For young people, the last two decades have seen major changes to post-16 education with the school age rising to 18, access to higher education being widened and apprenticeships being recreated. These reforms have consumed a significant amount of public money and government effort but progress has been too slow and results have been too piecemeal. In particular, labour market outcomes for young
people have been consistently poor. Youth unemployment fell from 14.6 to 12.5 percent over the period – after peaking at over 22 per cent following the financial crisis.
The gap between youth and overall levels of unemployment is higher at the end of the period than at the start and the number of young people who are NEET – not in employment, education or training – has barely changed. Since 2008, young people’s wages have fallen 16 per cent, taking their pay to below 1997 levels. The number of young people receiving careers advice or work experience has also fallen
and more new apprenticeships have gone to older workers than younger ones.

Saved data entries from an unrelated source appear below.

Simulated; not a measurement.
{"formula": "Ag2CuAlTe4", "space_group": "I-4", "property": "band gap", "method": {"name": "HSE06, without phonons or spin–orbit coupling", "program": "dft", "known_error": "In our tests HSE06 closed several narrow gaps, of up to 0.3 eV, and an optical one of 0.75 eV. A zero can also be false where the real crystal has a lower symmetry."}, "notes": ["The calculation keeps the crystal's symmetry, so it could miss a gap that needs orbitals or charges to order, or atoms to pair."], "caution": "The crystal's structure or ground state is in some doubt; see the notes after the results.", "structure": {"cell": {"a": 6.19, "c": 12.008}, "sites": [["Ag", "2a", 0, 0, 0], ["Ag", "2c", 0, 0.5, 0.25], ["Cu", "2b", 0, 0, 0.5], ["Al", "2d", 0, 0.5, 0.75], ["Te", "8g", 0.2284, 0.2438, 0.622]], "relaxed_in": "r²SCAN+rVV10", "starting_structure": "a calculated one from the Alexandria database"}, "values": {"band_gap_eV": 0.0, "band_gap_with_spin_orbit_eV": null}, "ground_state": {"method": "r²SCAN+rVV10", "program": "dft", "energy_above_hull_meV_per_atom": 63, "band_gap_eV": 0.0, "band_gap_with_spin_orbit_eV": 0.0, "magnetic_order": "none"}, "notes_on_the_results": {"notes": ["HSE06 with spin–orbit coupling wasn't run, since so plain a metal would have no gap with it either.", "The remaining notes are on the crystal's structure and ground state.", "Spin–orbit coupling takes the ground state's density of states at the Fermi level from 0.77 to 0.61 per eV per atom. So large a change may come from a sharp peak, and is then unreliable."]}, "run_times": {"this_property": ["HSE06 single point with band energies (8 atoms, 75 k-points, bands at 8 k-points): 35 s on 16 vCPUs (AMD EPYC).", "HSE06 single point (8 atoms, 75 k-points): 18 s on 16 vCPUs (AMD EPYC).", "Together these used 14 vCPU-minutes."]}}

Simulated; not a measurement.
{"formula": "Y2GaSi3", "space_group": "Imm2", "property": "electric field gradients and quadrupole couplings", "method": {"name": "r²SCAN", "program": "dft", "known_error": "In our tests on 74 crystals, 83 quadrupole couplings of various elements lay typically 10% from the measured ones, and within 25% four times in five, though small ones can be far off."}, "notes": ["The gradients are for atoms at rest. Vzz is the tensor's principal value of largest size. A coupling is the size of eQVzz/h, for the isotope's tabulated quadrupole moment Q (Stone, IAEA, INDC(NDS)-0833, 2021). A site's number counts its element's sites in the structure's order."], "caution": "Some of these results are doubtful; see the notes after them.", "values": {"sites": {"Y1": {"Vzz_1e21_V_per_m2": -2.04, "asymmetry": 0.96}, "Y2": {"Vzz_1e21_V_per_m2": 2.04, "asymmetry": 0.05}, "Ga": {"Vzz_1e21_V_per_m2": 0.66, "asymmetry": 0.91, "Vzz_axis": "along a", "isotope": "69Ga", "quadrupole_coupling_size_MHz": 2.73, "highest_NQR_line_MHz": 1.54}, "Si1": {"Vzz_1e21_V_per_m2": 2.35, "asymmetry": 0.85}, "Si2": {"Vzz_1e21_V_per_m2": -2.17, "asymmetry": 0.85}, "Si3": {"Vzz_1e21_V_per_m2": -1.55, "asymmetry": 0.09}}}, "structure": {"cell": {"a": 4.067, "b": 4.176, "c": 13.783}, "sites": [["Y", "2a", 0, 0, 0], ["Y", "2b", 0, 0.5, 0.2406], ["Ga", "2a", 0, 0, 0.4122], ["Si", "2a", 0, 0, 0.5822], ["Si", "2b", 0, 0.5, 0.6587], ["Si", "2b", 0, 0.5, 0.8254]], "relaxed_in": "r²SCAN", "starting_structure": "a calculated one from the Alexandria database"}, "ground_state": {"method": "r²SCAN", "program": "dft", "energy_above_hull_meV_per_atom": 42, "magnetic_order": "none"}, "notes_on_the_results": {"notes": ["At Ga, a coarser mesh of k-points changes the gradient by 7%.", "By Löwdin's projections, Ga's p orbital along the axis of Vzz holds 0.78 electrons, and the two across it 0.86 each on average. These counts move charge from anions to cations, so they compare only between sites with like neighbours, and to about 0.03 electron. In our tests an imbalance of under 0.2 electron followed the gradient poorly.", "At Y1, Y2, Si1, Si2 and Si3, a coarser mesh of k-points may change the gradient by up to a quarter, or by 0.04 × 10²¹ V/m² where it is small.", "Where the asymmetry is near 1, Vzz's sign and axis say little."]}, "run_times": {"this_property": ["r²SCAN single point with electric field gradients, 2 runs (6 atoms): 12 s (1,728 k-points) and 16 s (3,200 k-points) on 16 vCPUs (AMD EPYC).", "r²SCAN single point (6 atoms, 768 k-points): 23 s on 4 vCPUs (AMD EPYC).", "Together these used 9.0 vCPU-minutes."]}}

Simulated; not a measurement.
{"formula": "Ca3MgAg", "space_group": "P2_1/m", "property": "plasma frequency and Fermi velocity", "method": {"name": "r²SCAN", "program": "The DFT code and BoltzTraP2 26.3.1", "known_error": "In our tests on 28 metals, its plasma frequencies missed the measured ones by 13% in the median and were mostly too high, most of all in the magnets Fe and FeSn, at 1.7 and 2.6 times the measured."}, "notes": ["BoltzTraP2 interpolated the bands from 10094 irreducible k-points. The sums over the Fermi surface are at 300 K, without spin–orbit coupling. The plasma frequency is Drude's, unscreened. All electrons are taken to have one mean free path λ, which isn't calculated. Correlations that make electrons heavier are left out."], "values": {"plasma_frequency_eV": 3.55, "rms_fermi_velocity_1e5_m_per_s": 4.57, "resistivity_times_mean_free_path_1e-16_ohm_m2": 19.2, "lowest_plasma_frequency_eV": 2.9, "highest_plasma_frequency_eV": 4.27, "resistivity_times_mean_free_path_along_best_axis_1e-16_ohm_m2": 14.0, "resistivity_times_mean_free_path_along_worst_axis_1e-16_ohm_m2": 26.9}, "structure": {"cell": {"a": 8.006, "b": 4.906, "c": 8.918, "beta": 111.48}, "sites": [["Ca", "2e", 0.0535, 0.25, 0.2357], ["Ca", "2e", 0.3163, 0.25, 0.9312], ["Ca", "2e", 0.6454, 0.25, 0.4016], ["Mg", "2e", 0.6831, 0.25, 0.8118], ["Ag", "2e", 0.0591, 0.25, 0.5855]], "relaxed_in": "r²SCAN", "starting_structure": "a calculated one from the Alexandria database"}, "ground_state": {"method": "r²SCAN", "program": "dft", "energy_above_hull_meV_per_atom": 69, "magnetic_order": "none"}, "notes_on_the_results": {"notes": ["The plasma frequency is 4.27 eV along b, 3.36 at 10° from a and 2.90 at 10° from the normal to the ab plane, with a root mean square of 3.55. On their own k-mesh, these sums have 0.75 states per eV and atom at the Fermi level.", "The resistivity times λ is 14.0 × 10⁻¹⁶ Ω m² along b, 21.1 at 10° from a and 26.9 at 10° from the normal to the ab plane, with a harmonic mean of 19.2."]}, "run_times": {"this_property": ["r²SCAN single point with band energies, 19 runs (10 atoms, 140 k-points): from 13 s (bands at 72 k-points) to 55 s (bands at 1,442 k-points) on 16 vCPUs, summing to 9.3 min.", "BoltzTraP2, band interpolation and Boltzmann transport, 4 runs (10 atoms, 9 bands): from 3 s (72 irreducible k-points) to 9 s (1,328 irreducible k-points) on 4 vCPUs (AMD EPYC), summing to 19 s.", "BoltzTraP2, band interpolation and Boltzmann transport, 2 runs (10 atoms, 9 bands): 36 s (3,591 irreducible k-points) and 6.3 min (10,094 irreducible k-points) on 32 vCPUs (AMD EPYC).", "Together these used 6.2 vCPU-hours."]}}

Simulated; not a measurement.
{"formula": "K2CeW3O12", "space_group": "R-3m", "property": "refractive index and optical absorption", "method": {"name": "r²SCAN by independent particles, moved to HSE06's gap, without excitons, local fields, phonons or spin–orbit coupling", "program": "dft", "known_error": "In our tests on 54 crystals with direct gaps over 1.2 eV, it missed the refractive index measured below the gap by 3% on average, while Abbe numbers were about a quarter too high, and absorption near the edge was often only half the measured."}, "notes": ["If p, d or f levels of W form a band edge, spin–orbit coupling mixes them, which can brighten a weak or forbidden transition, though not one that parity forbids. r²SCAN misplaces the f levels of Ce, so the transitions from or to them are unreliable.", "The onsets share the error of HSE06's gap. In our three tests on gaps that end in an empty f level, HSE06 without spin–orbit coupling lay 0 to 1.1 eV above the measured optical gap.", "Coordinates of k are in the reciprocal axes of the conventional cell.", "The remaining notes are on the crystal's structure and ground state.", "The gap in r²SCAN is typically 20 to 30% too narrow, by our tests.", "With spin–orbit coupling a gap in r²SCAN is usually too narrow, so it needn't be nearer the real one than the gap without."], "caution": "Some of these results are doubtful; see the notes after them.", "structure": {"cell": {"a": 7.382, "c": 18.83}, "sites": [["K", "6c", 0, 0, 0.3381], ["Ce", "3a", 0, 0, 0], ["W", "9d", 0.5, 0, 0.5], ["O", "18h", 0.1204, 0.8796, 0.1784], ["O", "18h", 0.1442, 0.8558, 0.9324]], "relaxed_in": "r²SCAN", "starting_structure": "a calculated one from the Alexandria database"}, "values": {"refractive_index_at_long_wavelengths": 2.11, "electronic_permittivity": 4.44, "refractive_index_at_589_nm": 2.21, "refractive_index_at_589_nm_by_polarisation": {"across c": 2.18, "along c": 2.26}, "birefringence_at_long_wavelengths": 0.07, "birefringence_at_589_nm": 0.081, "abbe_number": 15, "onset_of_direct_absorption_at_1_per_μm_eV": 3.7, "onset_above_band_gap_eV": 0.35, "onset_of_direct_absorption_at_10_per_μm_eV": 3.97, "direct_absorption_at_589_nm_per_μm": 0, "efficiency_of_an_ideal_solar_cell_0.5_μm_thick_by_direct_absorption_percent": 0.7}, "ground_state": {"method": "r²SCAN", "program": "dft", "energy_above_hull_meV_per_atom": 84, "magnetic_order": "none"}, "notes_on_the_results": {"notes": ["Every transition is moved up by 1.16 eV, which makes the least direct gap 3.34 eV, as in HSE06. That is also its band gap.", "The transition across r²SCAN's least direct gap, at the zone-boundary point k = (0, 0, 1.5), is forbidden or nearly so: its Kane energy 2|p|²/m is under 0.01 eV. The first transition at that point whose mean Kane energy is 1 eV or more lies 0.73 eV higher.", "Direct absorption that is under 1 per μm, but can still matter in a thick piece, begins at the least direct gap of 3.34 eV.", "The polarisations' onsets lie close together: their spread, from where one reaches 1 per μm to where all do, is 0.08 eV.", "Up to 10 eV, the mean ε₂, smoothed by 0.1 eV, has a peak of 9.6 at 5.7 eV.", "Spin–orbit coupling, which is left out, narrows the least direct gap by 0.07 eV, and may move the onsets by as much."]}, "run_times": {"this_property": ["HSE06 single point with band energies (18 atoms, 3×3×3 k-mesh, bands at 3 k-points): 29 s on 16 vCPUs (AMD EPYC).", "r²SCAN single point with independent-particle optics (18 atoms, 4×4×4 k-mesh, 160 bands, k·p interpolation between the k-points): 99 s on 4 vCPUs (Intel Xeon).", "r²SCAN single point with independent-particle optics (18 atoms, 4×4×4 k-mesh, 1 k-point for the optics, 55 empty bands): 37 s on 4 vCPUs (Intel Xeon).", "Together these used 17 vCPU-minutes."]}}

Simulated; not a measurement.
{"formula": "CdGaSbS", "space_group": "R3m", "property": "vacancy", "of": {"defect": "S vacancy", "charge": 0}, "method": {"name": "r²SCAN+rVV10 supercell, relaxed in a fixed cell", "program": "dft", "known_error": "In 25 pure metals the vacancy's energy was 0.3 eV from the measured one on average and up to 1.1 eV off, and five vacancies other than O's in compounds with a gap were 0.2 to 1.1 eV too low; no alloy or metallic compound was checked, and of magnetic compounds only two oxides, whose O vacancies were 0.3 and 0.9 eV too high."}, "notes": ["It is in a supercell of 64 atoms that repeats every 12.0 Å.", "In the compound the chemical potential of S is at most its element's, and wherever it is lower, the vacancy costs less by as much.", "Only the neutral defect was calculated, though in a crystal with a gap a charged one may cost less.", "The values leave out spin–orbit coupling.", "The remaining notes are on the crystal's structure and ground state.", "Without spin–orbit coupling, a narrow gap in r²SCAN+rVV10 of a compound of Sb, Te, Hg or Tl can be too wide as well as too narrow.", "With spin–orbit coupling a gap in r²SCAN+rVV10 is usually too narrow, so it needn't be nearer the real one than the gap without."], "structure": {"cell": {"a": 4.239, "c": 20.65}, "sites": [["Cd", "3a", 0, 0, 0], ["Ga", "3a", 0, 0, 0.489], ["Sb", "3a", 0, 0, 0.8655], ["S", "3a", 0, 0, 0.3762]], "relaxed_in": "r²SCAN+rVV10", "starting_structure": "a calculated one, made by putting other elements into a structure from the Materials Project or the Crystallography Open Database and relaxing it with the learned potential PET-OMat"}, "values": {"formation_energy_with_its_atom_put_in_its_element_eV": 3.1, "the_same_with_no_atom_moved_eV": 3.74, "element_as": "orthorhombic S₈ (space group Fddd)", "change_of_net_moment_muB": 0.0}, "ground_state": {"method": "r²SCAN+rVV10", "program": "dft", "energy_above_hull_meV_per_atom": 14, "magnetic_order": "none"}, "notes_on_the_results": {"notes": ["Relaxing moves the nearest atoms: 1 Ga by 0.57 Å inwards; 3 Cd by between 0.53 Å inwards and 0.47 Å outwards. The distances that shorten by 0.4 Å or more, to under 3.6 Å, are 2 Cd–Ga from 4.04 to 3.05 Å and 1 Cd–Cd from 4.24 to 3.33 Å.", "The crystal's gap in r²SCAN+rVV10 is 0.52 eV, and the vacancy leaves no level deep in it, and no free electrons or holes. Its filled levels lie in the valence band or near it, so any electrons that it frees lie that low, which doesn't rule out a deep donor.", "A learned potential (PET-OMat) gave DFT its first guess. It also pushed the atoms around this vacancy to look for other minima, and the lowest that it reached in that way led DFT to the form that counts. Such a search can miss a still lower one. Also relaxed: the same site from its first guess, 0.07 eV higher (its largest move is Ga's 0.67 Å and its shortest new contact is Cd–Ga at 3.26 Å)."]}, "run_times": {"this_property": ["The learned potential PET-OMat, relaxations of a supercell with a vacancy (63 atoms, 1 defect position): 47 s on 16 vCPUs (AMD EPYC).", "r²SCAN+rVV10 relaxation in a fixed cell, 4 runs (2×2×2 k-mesh): from 41 s (63 atoms, 6 steps) to 89 s (63 atoms, 7 steps) on 16 vCPUs (Intel Xeon), summing to 4.8 min.", "r²SCAN+rVV10 single point, 9 runs (63 atoms): from 27 s (2×2×2 k-mesh) to 2.4 min (2×2×2 k-mesh, spin-polarised) on 16 vCPUs, summing to 9.4 min.", "r²SCAN+rVV10 single point, 2 runs (4 atoms): 6 s (128 k-points) and 10 s (512 k-points) on 4 vCPUs (Intel Xeon 6975P-C).", "Together these used 4.0 vCPU-hours.", "Its runs, timed or not, include those on the perfect crystal, but not any shared ones behind its element's energy."]}}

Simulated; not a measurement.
{"formula": "YMnCo3B", "space_group": "P6/mmm", "property": "magnetic moments under pressure", "method": {"name": "r²SCAN, from cells of slightly less and more volume with the shape and atoms relaxed, at 0 K", "program": "dft", "known_error": "In our tests of r²SCAN on three strongly magnetic metals, the net moment's fall with pressure was within 12% of the measured one in two of them, but three times too small in YFe₂, and in 29 crystals whose d ln m/d ln V was 1 or more, another meta-GGA found no magnetic order in half, and typically differed by a factor of two in the rest."}, "notes": ["The remaining notes are on the crystal's structure and ground state.", "r²SCAN puts the magnetic metals Cr, Fe and Co too low in energy beside many of their compounds, so one that has been made can seem unstable, most of all where that element is among its competing phases.", "r²SCAN can give a metal moments that are too large, or that the real one lacks, and can choose the wrong order."], "values": {"log_moment_slope_with_log_volume": 1.18, "hydrostatic_bulk_modulus_GPa": 134}, "structure": {"cell": {"a": 5.094, "c": 6.908}, "sites": [["Y", "1a", 0, 0, 0], ["Y", "1b", 0, 0, 0.5], ["Mn", "2c", "1/3", "2/3", 0], ["Co", "6i", 0.5, 0, 0.294], ["B", "2d", "1/3", "2/3", 0.5]], "relaxed_in": "r²SCAN", "starting_structure": "a calculated one, made by putting other elements into a structure from the Materials Project or the Crystallography Open Database and relaxing it with the learned potential PET-OMat"}, "ground_state": {"method": "r²SCAN", "program": "dft", "energy_above_hull_meV_per_atom": 57, "magnetic_order": "antiferromagnetic"}, "notes_on_the_results": {"notes": ["With 2% less and more volume (steps of 0.02 in ln V), and the shape and atoms relaxed, in the same magnetic order, the pressure changes by +2.78 and −2.59 GPa, which is a bulk modulus of 134 GPa. Each 1% of volume changes a by 0.35% and c by 0.30%.", "The integral of the spin density's size, which is 1.44 μB per atom, changes by −2.51% when squeezed and by +2.21% when stretched, so d ln m/d ln V is 1.18."]}, "run_times": {"this_property": ["r²SCAN relaxation in a fixed cell, 5 runs (24 atoms, 400 k-points, spin-polarised): from 38 s (1 step) to 78 s (3 steps) on 16 vCPUs (AMD EPYC), summing to 4.6 min."]}}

Despite universities’ success in opening their doors to more working class youngsters than ever before, retention rates and graduate outcomes for disadvantaged students have barely improved over the period. If progress continues at the current rate, it will take 120 years before disadvantaged young people become as likely as their better-off peers to achieve A levels or equivalent qualifications. In higher education, it will take more than 80 years before the participation gap
between students from disadvantaged and more advantaged areas closes.